Chronicles of Narnia: The Last Battle — A Theological Warning

2 thoughts on “Chronicles of Narnia: The Last Battle — A Theological Warning

  1. Ginny Peyton says:

    Ben, this caught my eye because I read and enjoyed that series. It’s been years since I’ve read the last book but I remember the part about Susan. If you ascribe to the “once saved, always saved” theory held by many Baptists, her absence is troubling. It troubled me as a child, too. But, as you point out, perhaps she was never really a believer.
    I don’t recall the other character from your second point, but the situation sounds like relativism, which I’m encountering every where these days, even in my own church, though not from the pastor.
    I notice you list Joyce Meyer as a false teacher. I tend to enjoy her teaching and writing. I’m curious as to why you find her a false teacher. Would you tell me some time, when you have a chance?

    1. Hey, Ginny! Good to hear from you. I’m not sure this is the best medium to answer your questions, but I’ll give it a go. First, the mantra “once saved, always saved” is not something I believe because Baptists hold to it. I believe it to be biblical. There is strong evidence in both Jesus’ teachings and in later letters that God does not take away what He has freely given. What an awful way it would be to live wondering if the choices I were making could lose me my salvation! If I receive grace, it is mine as a gift; I do not have to then continually keep earning it. An authentically repentance heart–the kind Christ calls for–is incapable of turning back from Jesus. The old self is dead (Romans 6:2); it cannot come back to life. Do we struggle and doubt and fall back into sin? Sure. But grace abounds over these things. Romans 8 says there is no more condemnation; no more separation. Period; there is no “if” or “as long as” once a person has truly put their faith in Christ. Can someone at one point claim Christ and then later denounce Him? Yes, but the Bible speaks to this person: “They went out from us, but they were not of us; for if they had been of us, they would have continued with us.
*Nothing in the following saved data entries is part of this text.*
Relaxed structures: amorphous Al94Ti6 oxide

A learned potential made each cell by melting and quenching, and DFT then relaxed it at 0 K.

A cell of the glass, with its volume free (Al38O61Ti2), relaxed in r2SCAN+rVV10:
101
Lattice="10.1492 0 0 0 10.1492 0 0 0 10.1492" pbc="T T T"
O 7.084 0.958 0.156
Al 5.56 3.95 0.281
O 5.102 7.534 0.316
Al 4.394 9.13 0.296
O 8.952 4.103 0.37
O 6.537 5.528 0.438
O 2.743 9.002 0.372
Al 0.553 6.013 0.549
O 4.638 2.411 0.677
O 8.347 8.776 0.723
O 9.517 1.571 0.783
Al 1.157 9.053 0.836
Al 8.425 0.302 1.248
Al 0.619 2.973 1.256
O 6.941 3.059 1.442
O 0.501 7.535 1.536
O 4.438 4.783 1.636
Al 5.895 1.489 1.721
O 1.096 4.853 1.729
Al 5.292 6.402 1.686
O 5.022 9.966 1.711
Al 8.332 7.28 1.78
Al 3.641 3.187 1.99
Al 8.268 4.068 2.114
O 2.059 2.359 2.289
O 0.872 9.864 2.401
O 7.402 0.64 2.639
O 6.685 7.035 2.644
O 9.66 3.191 2.723
O 8.681 5.723 2.685
O 4.101 7.284 2.815
Al 4.395 9.04 3.119
O 4.786 2.512 3.232
Al 0.361 8.315 3.245
O 8.746 8.387 3.21
Al 1.656 1.067 3.477
Al 1.014 5.153 3.464
O 3.192 0.057 3.728
Al 7.408 9.398 3.715
O 7.588 3.882 3.977
Al 7.244 5.832 3.976
O 1.053 6.843 3.97
O 2.673 4.791 4.126
Al 3.921 6.066 4.142
O 5.736 9.306 4.213
O 5.495 5.23 4.295
O 0.098 1.377 4.416
Al 9.268 2.95 4.431
Al 4.095 1.316 4.65
Al 5.944 3.392 4.6
O 0.652 8.972 4.944
O 2.633 2.211 4.996
O 0.287 4.303 4.956
O 5.796 1.636 5.106
O 3.462 7.355 5.311
O 7.967 9.869 5.357
Al 9.694 0.067 5.465
O 7.928 6.442 5.527
Al 1.664 7.626 5.517
Al 2.061 3.777 5.646
Al 6.183 0.043 5.878
O 8.612 2.535 6.056
O 4.222 0.029 6.288
O 6.066 3.764 6.453
Ti 9.483 5.789 6.526
O 1.192 6.189 6.521
O 5.988 8.457 6.539
Al 4.199 8.348 6.62
O 3.234 4.742 6.746
Al 7.435 7.593 7.037
O 0.155 0.429 7.059
O 1.242 3.036 7.169
O 2.213 8.372 7.16
Al 9.883 2.159 7.268
O 6.356 1.114 7.449
Al 7.28 2.729 7.363
Al 4.692 4.067 7.499
O 9.253 7.382 7.456
O 8.958 4.731 7.797
Ti 2.559 6.258 7.844
Al 4.22 0.846 7.875
O 3.981 2.561 7.974
O 4.207 7.163 7.972
Al 1.33 9.651 8.022
O 6.919 6.36 8.228
O 7.712 8.954 8.333
O 2.484 0.734 8.406
O 8.648 2.041 8.447
Al 2.273 2.507 8.546
Al 6.724 0.099 8.829
O 6.841 3.538 9.03
O 4.998 9.871 8.994
O 4.598 4.881 9.05
Al 5.423 6.459 9.121
Al 9.004 8.158 9.215
Al 7.935 5.19 9.319
O 1.639 6.126 9.313
O 0.359 9.091 9.382
O 1.543 3.081 9.932
Al 8.143 2.527 10.063
O 9.025 6.538 10.078

A cell of the glass, with its volume free (Al38O61Ti2), relaxed in r2SCAN+rVV10:
101
Lattice="10.3194 0 0 0 10.3194 0 0 0 10.3194" pbc="T T T"
Al 9.959 5.988 0.022
Al 8.041 1.618 0.108
O 5.283 10.17 0.138
O 9.839 1.799 0.194
O 1.41 6.494 0.545
O 9.594 7.796 0.586
Al 0.999 8.354 0.895
Al 0.181 3.33 1.002
O 2.955 1.048 1.324
O 5.853 5.803 1.284
Al 4.565 7.143 1.304
O 2.006 3.673 1.408
O 7.815 9.315 1.367
O 6.975 1.464 1.466
Al 3.541 2.764 1.451
Al 6.228 10.027 1.606
O 9.885 4.997 1.687
Al 1.853 5.381 1.861
O 0.429 9.807 1.922
O 2.454 8.514 2.01
O 5.294 8.504 2.182
O 3.476 6.098 2.263
O 9.83 2.718 2.563
O 4.822 3.221 2.617
Ti 9.155 9.17 2.612
Al 2.167 10.254 2.555
Al 5.854 4.774 2.704
O 7.278 3.723 2.855
Al 6.331 2.139 3.029
Al 8.969 4.211 3.038
O 6.032 0.291 3.283
O 1.307 5.958 3.407
Al 2.526 7.358 3.387
O 9.153 7.684 3.48
O 1.398 1.091 3.822
Al 4.957 9.138 3.83
O 3.521 10.207 3.83
O 8.767 0.266 3.878
Al 10.026 1.595 3.888
O 6.057 5.707 4.191
O 8.918 5.267 4.434
Al 10.276 6.627 4.371
O 3.97 7.7 4.356
O 1.295 8.176 4.361
Al 7.206 0.276 4.893
O 6.428 1.947 4.929
Al 2.701 0.843 5.025
O 9.561 2.65 5.132
Al 4.659 6.293 5.071
O 6.225 9.057 5.131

But they went out, that it might become plain that they all are not of us.” (1 John 2:17) I think the most pressing evidence is a passage that I have referred to a great many times recently, in Matthew 7. It is with greatness sadness and heaviness of heart that I read Jesus’ words warning that there are those who believe they are saved but because they do not live with repentant hearts or strive to obey Christ’s commands and teachings, they aren’t really saved at all. This is no works-based salvation, mind you. It is a genuine faith in Christ that is evidenced by these things.

      As to Joyce Meyer, well there are thousands and thousands of Christians who listen to her, but she teaches a prosperity gospel that cannot be backed up biblically. She teaches that “redemption” really means “receipt”, and that if you run into trouble in life, you can cash in that receipt, as if we can go to God and say “you owe me”. The gospel Christ teaches is quite different and calls us to give up our comforts and safety, our possessions and positions, our families and friends, our very lives…for the sake of the gospel. Christ teaches that if you are living obediently, you can actually expect suffering and persecution for the sake of the gospel. The world will hate you for this message. She teaches that salvation is about us and the betterment of our lives, when it is really about God’s glory and the proclamation of the Kingdom to the ends of the earth. She and Joel Olsteen both always fall short of saying anything that could possibly cost them followers or money, even refusing to confirm that Christ is the only way to God. The gospel message is both dangerous and unpopular. The road it leads Christ-followers down is narrow and few choose it. It should raise a red flag in us, then, when their prosperity message is so popular. People are being fed a message they want to hear rather than investigating these teachings against the Bible for themselves. And yes, it is fooling many Christians (2 Peter 2:1-3) into ineffective and disobedient lives.